CROMA: CROSS-MODALITY DOMAIN ADAPTATION FOR MONOCULAR BEV PERCEPTION

Abstract

Incorporating multiple sensor modalities and closing the domain gap between training and deployment are two challenging yet critical topics for self-driving. Existing adaption work only focuses on the visual-level domain gap, overlooking the sensor-type gap which exists in reality. A model trained with a collection of sensor modalities may need to run on another setting with less types of sensors available. In this work, we propose a Cross-Modality Adaptation (CroMA) framework to facilitate the learning of a more robust monocular bird's-eye-view (BEV) perception model, which transfers the point clouds knowledge from a Li-DAR sensor during the training phase to the camera-only testing scenario.

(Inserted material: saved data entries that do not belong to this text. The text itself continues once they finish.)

# Estimates from a network trained on simulations for real and hypothetical materials (not simulated directly)

ordered Ti₀.₈₇₅Zr₀.₁₂₅O₂ [#71], (100) facet | ML-r²SCAN | surface formation energy 0.9 J/m²
LiBSe₂ [#115], (102) facet | ML-r2SCAN+rVV10 | surface formation energy 0.4 J/m²
BiIr₂O₇ [#123], (110) facet | ML-r²SCAN | surface formation energy 0.8 J/m²
ZnLa2Se4 [Pnma], (111) surface | ML-r²SCAN | surface formation energy 0.5 J/m²
In2LiTe4 [P-3m1], (0001) surface | ML-r2SCAN+rVV10 | surface formation energy 0.1 J/m²
Mg₂Ga₂Si₆C₇O₃ [#164], (0001) facet | ML-r2SCAN+rVV10 | surface formation energy 2.1 J/m²
Mo₈Si₁₅ [#12], (001) facet | ML-r²SCAN | surface formation energy 2.2 J/m²
Y₈Ti₃Rh₂Se₇S₃ [#62], (001) facet | ML-r2SCAN+D4 | surface formation energy 0.8 J/m²
quadruple perovskite CaMn₃V₄O₁₂, (100) facet | ML-r²SCAN | surface formation energy 1.3 J/m²
Fe2AsO6 [P-31m], (11-20) surface | ML-r²SCAN | surface formation energy 0.8 J/m²
K₂PbSe₃ [#12], (010) facet | ML-r²SCAN | surface formation energy 0.2 J/m²
Bi₂Po₂S [#62], (201) facet | ML-r2SCAN+rVV10 | surface formation energy 0.3 J/m²
Ra₂MnS₃ [#62], (100) facet | ML-r2SCAN+rVV10 | surface formation energy 0.7 J/m²
Mn₂Cu₃Ga [#166], (01-18) facet | ML-r²SCAN | surface formation energy 1.7 J/m²
ZrThB₄C₂ [#55], (041) facet | ML-r²SCAN | surface formation energy 1.8 J/m²
Ca₅Ni₂In [#140], (111) facet | ML-r2SCAN+rVV10 | surface formation energy 0.8 J/m²
Cs₄La₃YSe₈ [#166], (10-10) facet | ML-r2SCAN+rVV10 | surface formation energy 0.5 J/m²
La₈Bi₄SbTe₃ [#166], (0001) facet | ML-r2SCAN+rVV10 | surface formation energy 1.2 J/m²
LiNi3B3O8 [Cmmm], (010) surface | ML-r2SCAN+U | surface formation energy 0.9 J/m²
Pt₅ZrSi₂ [#129], (115) facet | ML-r²SCAN | surface formation energy 1.6 J/m²
SbRu2As2 [I4/mmm], (102) surface | ML-r²SCAN | surface formation energy 0.9 J/m²
YHf₂ZrN₅ [#63], (130) facet | ML-r²SCAN | surface formation energy 1.6 J/m²
LiLuMo₂O₈ [#140], (112) facet | ML-r²SCAN | surface formation energy 0.5 J/m²
Pt [#194], (20-21) facet | ML-r²SCAN | surface formation energy 1.7 J/m²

At the ML-r2SCAN+U level, V3Cr2NiP2O15 (R3c) (300 K) shows an isotopically pure lattice thermal conductivity of 7.2 W/(m K). According to ML-r2SCAN meta-GGA, KCaReW4O17 (P2/c) has an electron effective mass of 6.4 electron masses. At the ML-r2SCAN meta-GGA level, BePt4Se5 (I-4m2) shows a bulk modulus of 107 GPa. According to ML-r2SCAN meta-GGA, Sc4Co3Cu12As2S14 (P-6m2) has a formation energy of -0.75 eV per atom. According to ML-HSE06 + spin-orbit coupling, the junction between InxGa1−xAs (x = 0.5625) and AlAs on GaAs(001) (remark: this method failed a lab check) has an electron barrier from the first layer into the second of 0.53 eV. At the ML-r2SCAN meta-GGA level, Sc3CrSb2O3 (Pm) shows a formation energy of -2.36 eV per atom. According to ML-r2SCAN+rVV10, TlPb2InBr6 (R3) has a formation energy of -0.90 eV per atom. At the ML-r2SCAN meta-GGA level, CuHg2GaS4 (Pmn21) (300 K) shows an isotopically pure lattice thermal conductivity of 1.04 W/(m K). According to ML-r2SCAN+rVV10 with HSE06 band edges, monolayer TiS3 on Pt3Sn(111) (remark: this method failed a lab check) has an electron barrier of 0.21 eV. At the ML-r2SCAN meta-GGA level, Ti3SiSn4O16 (C2/m) (temperature: 300) shows a mean lattice thermal conductivity with one isotope of each element at 300 K by the Boltzmann equation in r2SCAN of 11.3 W/(m K). According to ML-r2SCAN+rVV10, the CoSi2(111)/1L PdSe2 contact has a unrelaxed work of separation of 2.07 J/m². According to ML-r2SCAN+rVV10 with HSE06 band edges, P21/m Bi2In4S9(100) on P4/nmm TmOI(001) (remark: 4f levels left out) has a valence offset (film less substrate) of -0.43 eV.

The absence of LiDAR during testing negates the usage of it as model input. Hence, our key idea lies in the design of (i) a LiDAR-teacher and Camera-student knowledge distillation model, and (ii) a multi-level adversarial learning mechanism, which adapts and aligns the features learned from different sensors and domains. This work results in the first open analysis of cross-domain perception and cross-sensor adaptation for monocular 3D tasks in the wild. We benchmark our approach on large-scale datasets under a wide range of domain shifts and show state-of-the-art results against various baselines.

1. INTRODUCTION

In recent years, multi-modality 3D perception has shown outstanding performance and robustness over its single-modality counterpart, achieving leading results for various 3D perception tasks (Vora et al., 2020; Qi et al., 2020; Jaritz et al., 2020; Park et al., 2021; Weng et al., 2020) on large-scale multi-sensor 3D datasets (Caesar et al., 2020; Kesten et al., 2019; Sun et al., 2020) . Despite the superiority in information coverage, the introduction of more sensor modalities also poses additional challenges to the perception system. On one hand, generalizing the model between datasets becomes hard because each sensor has its unique domain gap, such as field-of-view (FoV) for cameras, density for LiDAR, etc. On the other hand, the operation of the model is conditioned on the presence and function of more sensors, making it hard to work on autonomous agents with less sensor types or under sensor failure scenarios. More specifically, transferring knowledge among different data domains is still an open problem for autonomous agents in the wild. In the self-driving scenario, training the perception models offline in a source domain with annotations while deploying the model in another target domain without annotations is very common in practice. As a result, the model will have to consider the domain gap between source and target environments or datasets, which usually involves different running locations, different sensor specifications, different illumination and weather conditions, etc. Meanwhile, the domain shift lies not only in the visual perspective, but also in the sensor-modality perspective. Previous methods assume a less realistic setting where all sensors are available during training, validation, and deployment time, which is not always true in reality. Due to the cost and efficiency trade-off, or sensor missing and failure, in many scenarios we can have fewer sensors available in the target domain during testing than what we have in the source domain during training. A typical scenario is having camera and LiDAR sensors in the large-scale training phase while only having cameras for testing, as shown in Figure 1 . It is not clear how to facilitate the camera-only 3D inference with the help of a LiDAR sensors only in the source domain during training. The challenges above raise an important question and task: Can we achieve robust 3D perception under both the visual domain gap and sensor modality shift?